Dipo Olowookere
Last month, Governor of the Central Bank of Nigeria (CBN), Mr Godwin Emefiele, announced at a media briefing that he would likely force deposit money banks in the country to increase their minimum capital base from its present level within the next five years.
The last recapitalisation of the banking sector was in 2004 under the leadership of Mr Charles Soludo as CBN Governor.
During the exercise, the central bank raised the capital base from N2 billion to N25 billion and for those who could not meet this requirement on their own, they had to merge with others or were acquired by bigger financial institutions.
Since the announcement by Mr Emefiele on June 24, 2019, shareholders of some banks, especially the tier-two and three, have been wondering what could happen next to their companies.

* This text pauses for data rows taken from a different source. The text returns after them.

Simulation summary

| crystal | symmetry | system | theory | remark | result | measured |
|---|---|---|---|---|---|---|
| Hg₃SSeTe | P3m1, #156 | - | PET-OMat-S (machine-learned potential) | - | Voigt–Reuss–Hill shear modulus 13.05 GPa; Hill-averaged Young's modulus 35.27 GPa; elastic tensor component C11 61.32 GPa; elastic tensor component C12 29.08 GPa; elastic tensor component C13 26.58 GPa; elastic tensor component C33 69.40 GPa | - |
| TiTaNb2N4 | P4mm | - | GGA-PBEsol | - | ΔH_f -1.34 eV atom⁻¹ | - |
| BeAg₂TiS₄ | I4̄2m, #121 | - | PET-OMAD-S (machine-learned potential) | - | elastic tensor component C44 19.54 GPa; VRH Poisson's ratio 0.389; longitudinal sound velocity v_l (polycrystalline) 4.843 km/s; polycrystalline transverse sound velocity 2.068 km/s; θ_D from the mean sound velocity 258.4 K | - |
| AgLi2LaP2 | P-3m1 | - | GGA-PBEsol | doubtful: the gap is so narrow that the bands may be inverted | hole eff. mass (directional harmonic avg.) 0.414 mₑ | - |
| Zr₂Pt₂SnSi | R3m, #160 | - | HSE | - | calculated minimum vertical band gap 1.857 eV | - |
| La₄N₂O₃ | C2/m, #12 | - | r²SCAN | - | average electron effective mass 1.02 mₑ | - |
| MoRuNi₂ | I4/mmm, #139 | - | r²SCAN | - | crystal density 10.50 g/cc; average nearest-neighbour interatomic distance 2.565 angstrom; a-axis length 3.627 angstrom; cell length c 7.562 angstrom; average Ru-site bond length (12 nearest neighbors) 2.601 angstrom | - |
| Bi₄Te₃S₃ | Pmn2₁, #31 | - | optB86b-vdW | doubtful | hole eff. mass (directional harmonic avg.) 0.603 mₑ | - |
| La2Rh3Ge | R-3m | on the lattice of Y2Rh3Ge | r²SCAN | - | average nearest-neighbour interatomic distance 2.661 angstrom; average La-site bond length (16 nearest neighbors) 3.160 angstrom | - |
| CaIrO3-type MgSiO₃ | - | under uniaxial strain of +2% in the [010] direction, other dimensions fixed | WC | - | elastic strain energy 4.048 meV atom⁻¹; uniaxial stress (tension positive) 7.676 GPa | - |
| SiP | C2/m, #12 | under uniaxial strain of +1.5% in the [010] direction | HSE06+D3(BJ) | - | calculated E_g 1.05 eV | unstrained SiP (Cmc21): band gap 1.71 eV |
| Ba₄Li₃AgSb₄ | Imm2, #44 | - | HSE | - | calculated minimum vertical band gap 1.347 eV | - |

| compound | symmetry | method | g(E_F) [per eV per atom] |
|---|---|---|---|
| Pd₃PtAu₂ | P4/mmm, no. 123 | r²SCAN | 0.73 |
| Au₃InBi | P2₁/m, no. 11 | r²SCAN | 0.38 |
| YScZn₄ | P6/mmm, no. 191 | r²SCAN | 0.48 |
| Y₃GaO | Pm3̄m, no. 221 | r²SCAN | 0.54 |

Computed values

compound	space group	case	experiment	functional	result
cubic CsSnBr3	Pm-3m	-	-	r2SCAN+rVV10	modulus of rigidity 11 GPa; E-modulus 28 GPa
8H-ZnS	P63mc	(11-20) surface	ZnS (phase not stated): ionisation energy = 7.5 eV	r2SCAN+rVV10	VBM depth below vacuum 6.4 eV
GaO₆Y₃	P1̄	NM calculation	-	r2SCAN	ρ 5.47 g/cc; cohesive energy (E_coh) 6.56 eV per atom
AgInSe₃Zn	Cm	-	-	HSE06	calculated electronic band gap 0.9 eV
IrAl2	Pnma	(100) surface	-	r2SCAN	work function φ 4.3 eV
AlLaO₆Te	P312	-	-	r2SCAN	modulus of rigidity 66 GPa; E-modulus 172 GPa
CaCuIn3	Pnma	-	-	r2SCAN+rVV10	ρ 6.58 g/cc; decomposition energy (negative if stable) 42 meV/atom; cohesive energy (E_coh) 3.20 eV per atom; DOS at EF 0.30 per eV per atom
N₆Ta₃Zr	P2₁/m	-	-	r2SCAN	heat of formation -1.4 eV per atom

MACE-MPA-0 (machine-learned potential) run on InB2N2P [I-4m2] (remark: doubtful: it relaxed to a cell whose proportions differ from the given one's by over 8%) finished: B0 = 163 GPa
PET-OMAD-S (machine-learned potential) run on Cd₂TeS [P-4m2] finished: B0 = 48 GPa
DFT (PBEsol) run on SiO₂ [Cc] finished: B0 = 16 GPa; vs experiment: SiO2 (amorphous, fused quartz): bulk modulus 36.5 GPa (approximate)
MACE-MPA-0 (machine-learned potential) run on Ta₂WN₃ [P-62m] finished: B0 = 352 GPa
DFT (LDA) run on Al₃P₂N [Imm2] finished: B0 = 111 GPa
DFT (PBEsol) run on L21 HfCu₂Al finished: B0 = 147 GPa
DFT (PBEsol) run on MgZnSe₂ [R3m] finished: B0 = 55 GPa
PET-OMAD-S (machine-learned potential) run on SrRu₂P₂ [I4/mmm] finished: B0 = 88 GPa
DFT (PBEsol) run on Y₂InN₃ [P-3m1] finished: B0 = 172 GPa
DFT (PBEsol) run on Ta₂RuCu [I4/mmm] finished: B0 = 234 GPa
PET-OMAD-S (machine-learned potential) run on TiAg₂In [Fm-3m] finished: B0 = 109 GPa
DFT (PBEsol) run on SrCa [P4/mmm] finished: B0 = 15 GPa
DFT (PBEsol) run on MgAg₂Cd [Fm-3m] finished: B0 = 86 GPa
PET-MAD-S 1.6 (machine-learned potential) run on NbC [P63/mmc] finished: B0 = 304 GPa; vs experiment: NbC (Fm-3m): bulk modulus 300 GPa (ultrasonic)
DFT (PBEsol) run on BeMoO₄ [I-4] finished: B0 = 82 GPa
DFT (PBEsol) run on rocksalt BaTe [Fm-3m], +1% (110) biaxial strain finished: B0 = 30 GPa; vs experiment: unstrained BaTe (rock-salt, Fm-3m): bulk modulus 30.5 GPa
PET-OMAD-S (machine-learned potential) run on GeSiO₄ [I-4] finished: B0 = 26 GPa
DFT (PBEsol) run on Ti2MoB6 [R-3m] finished: B0 = 288 GPa
DFT (PBEsol) run on wurtzite AlN [P63mc] finished: B0 = 202 GPa; vs experiment: bulk modulus 200 GPa
PET-OMAD-S (machine-learned potential) run on Ca3NGe [Pm-3m] finished: B0 = 58 GPa
DFT (PBEsol) run on AlB2N2P [I-4m2] finished: B0 = 216 GPa
DFT (PBE) run on TaNbAl₆ [Cmmm] finished: B0 = 130 GPa
DFT (PBEsol) run on Al₂PSb [P-4m2] finished: B0 = 67 GPa
DFT (PBEsol) run on Cs₂GeCl₆ [Fm-3m] finished: B0 = 12 GPa
DFT (LDA) run on rock-salt RbI [Fm-3m] finished: B0 = 15 GPa; vs experiment: bulk modulus 10.6 GPa (rocksalt, 293 K)
DFT (PBEsol) run on NiAs-type NiSe finished: B0 = 138 GPa
DFT (PBEsol) run on niccolite (NiAs) finished: B0 = 155 GPa
PET-OMAD-S (machine-learned potential) run on ZnTe [R3m] finished: B0 = 49 GPa; vs experiment: ZnTe (F-43m): bulk modulus 51 GPa
DFT (r2SCAN) run on Ti₂RuCu [P4/mmm] finished: B0 = 180 GPa
DFT (r2SCAN) run on ZrTaAl₂ [P4/mmm] finished: B0 = 136 GPa
DFT (PBEsol) run on HgAl2S4 [I-4] finished: B0 = 41 GPa
EAM (force field) run on NiAl₅ [P4/mmm] finished: B0 = 81 GPa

1. CH₃C(CH)CHC(CH₃)CH₂O adsorbed on the Ru(0001) surface: rev-vdW-DF2 smallest bond length between C of the adsorbate and Ru of the surface 2.06 Å, smallest bond length between H of the adsorbate and Ru of the surface 1.96 Å, smallest bond length between O of the adsorbate and Ru of the surface 2.10 Å, C–H bond length in the adsorbate 1.16 Å, length of the longest C-C bond within the adsorbed species 1.53 Å, C–O bond length in the adsorbate 1.43 Å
* YPd4Si2 in Pnma, (210) surface: r²SCAN WF 3.62 eV
* Ba2BiF2 in I4/mmm, (103) surface: r²SCAN WF 3.06 eV
* La3IrPt in C2/m, (101) surface: r²SCAN WF 2.51 eV
* Zr$_{2}$Se$_{3}$ in C2/m, (0 0 1) facet: r²SCAN WF 3.35 eV
* NdVGe$_{3}$ in P6$_{3}$/mmc, (11$\bar{2}$0) facet: r²SCAN WF 4.44 eV
* LaNi$_{2}$Rh$_{3}$ in P6/mmm, (20$\bar{2}$1) facet, nonmagnetic calculation: r²SCAN WF 3.92 eV
* pentavanadium trisilicide in I4/mcm, (2 1 0) facet: PBEsol WF 4.37 eV
* ScRuB2 in Pnma, (201) surface: r²SCAN WF 3.92 eV
* YCu$_{2}$Te$_{3}$ in C2/m, (4 0 $\bar{1}$) facet: r²SCAN+rVV10 WF 5.16 eV
* Sc$_{6}$Mg$_{2}$N in Fm$\bar{3}$m, (1 1 1) facet: r²SCAN WF 4.02 eV
* ScTi$_{2}$Co$_{3}$ in P4/mmm, (1 1 0) facet: r²SCAN WF 4.10 eV
* HoPd5Si in P4/mmm, (112) surface: r²SCAN WF 4.44 eV
* RhSn in P2$_{1}$3, (2 1 0) facet: r²SCAN WF 4.56 eV
* ZrZnAl$_{2}$ in P4/mmm, (1 1 1) facet: r²SCAN+rVV10 WF 4.50 eV
* ThBi in Pm-3m, (110) surface: r²SCAN+rVV10 WF 3.66 eV
* Pd$_{2}$SnBi in Pmmn, (0 0 1) facet: r²SCAN+rVV10 WF 4.39 eV
* Nb$_{2}$ReMn$_{3}$ in P6$_{3}$/mmc, (21$\bar{3}$0) facet: r²SCAN WF 3.92 eV
* ThCo$_{2}$Ni$_{3}$ in Cmmm, (0 4 1) facet: r²SCAN WF 3.95 eV
* Zr$_{2}$BeAs in P2$_{1}$/m, (1 0 $\bar{1}$) facet: r²SCAN WF 2.90 eV
* Ti2MoB2 in P4/mbm, (301) surface: r²SCAN WF 3.95 eV
* Th$_{5}$AsS$_{4}$ in Immm, (1 0 5) facet: r²SCAN WF 2.34 eV
* LaNiSi$_{2}$ in Cmcm, (1 1 1) facet, nonmagnetic calculation: r²SCAN WF 3.75 eV
* Sc$_{6}$Mg$_{2}$C in Fm$\bar{3}$m, (1 1 1) facet: PBEsol WF 4.01 eV
* IrAl$_{3}$ in P6$_{3}$/mmc, (20$\bar{2}$1) facet: r²SCAN WF 4.04 eV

Computed values

| formula | system | functional | remark | result |
|---|---|---|---|---|
| oxygen vacancy with incorporated nitrogen near the interface between amorphous HfO2 and the amorphous InGa3Zn2O8 beneath it | 1.0 angstroms inside the HfO2 (amorphous) from interface 1 | DFT-HSE06 | one site in one model; includes a wider rearrangement of the stack; a lower structure may be missing; not checked against measurements | energy change on passivation, atoms exchanged with N2 molecules, Fermi level at midgap of amorphous InGa3Zn2O8 (negative if exothermic) 1.13 eV; passivation reaction energy at the midgap Fermi level of amorphous InGa3Zn2O8, NH3 consumed and 3/2 H2 formed (negative if exothermic) 2.24 eV |
| oxygen vacancy with incorporated nitrogen near the interface between amorphous HfO2 and the amorphous In3GaZn2O8 beneath it | 0.5 angstroms inside the In3GaZn2O8 (amorphous) from interface 1 | HISS | one site in one model; a lower structure may be missing; includes a wider rearrangement of the stack; not checked against measurements | energy change on passivation, atoms exchanged with N2 molecules, Fermi level at midgap of amorphous In3GaZn2O8 (negative if exothermic) 1.20 eV; passivation reaction energy at the midgap Fermi level of amorphous In3GaZn2O8, NH3 consumed and 3/2 H2 formed (negative if exothermic) 2.42 eV |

In fact, there was a recent report that Access Bank, which merged with Diamond Bank in March 2019, was planning to acquire Union Bank of Nigeria Plc. But both banks have denied the rumour, saying there was no iota of truth in it.
Though the CBN is yet to announce what the new minimum capital base would be, there are indications that it could be raise by over 100 percent and for some struggling banks, this might be the end of the road for them.
For shareholders of the banks in this category, this is one of the major challenges that might prove too difficult to surmount.
At the last recapitalisation, some financial institutions had to approach the stock market to raise funds to meet the new CBN requirement.
It is not certain if some banks having their share value badly damaged would attract sympathy of their shareholders in raising fresh capital via rights issue or any other means available this time around.
Another critical issue identified by Business Post facing some mid-level banks at the moment is the recent pronouncement by the CBN that deposit money banks in the country should give out 60 percent of their deposits to customers as loan.
Since the apex bank said financial institutions must have a loan-to-deposit ratio of 60 percent by September 30, 2019, many lenders have been devising ways to meet the requirements.
It is however, important to note that four of the five tier-one banks have LDR less than 60 percent.
But these big players in the sector have the capacity to pay for the sanctions stipulated by the central bank for failing to meet up by September 2019.
This may not be the same with these struggling tier-two banks, who are still finding it hard to remain in business because of their Capital Adequacy Ratio (CAR).
Apart from Access Bank Plc, which has an LDR of 69.9 percent, every other banks in its peer are below the 60 percent requirement of the CBN.
GTBank has an LDR of 53.1 percent, First Bank has an LDR of 47.4 percent, UBA has an LDR of 47.9 percent, while Zenith Bank has an LDR of 50.1 percent.
How some tier-two banks will solve the two aforementioned challenges is what some observers would be waiting to see with keen interest. Will their shareholders come to the rescue? Only time will definitely tell.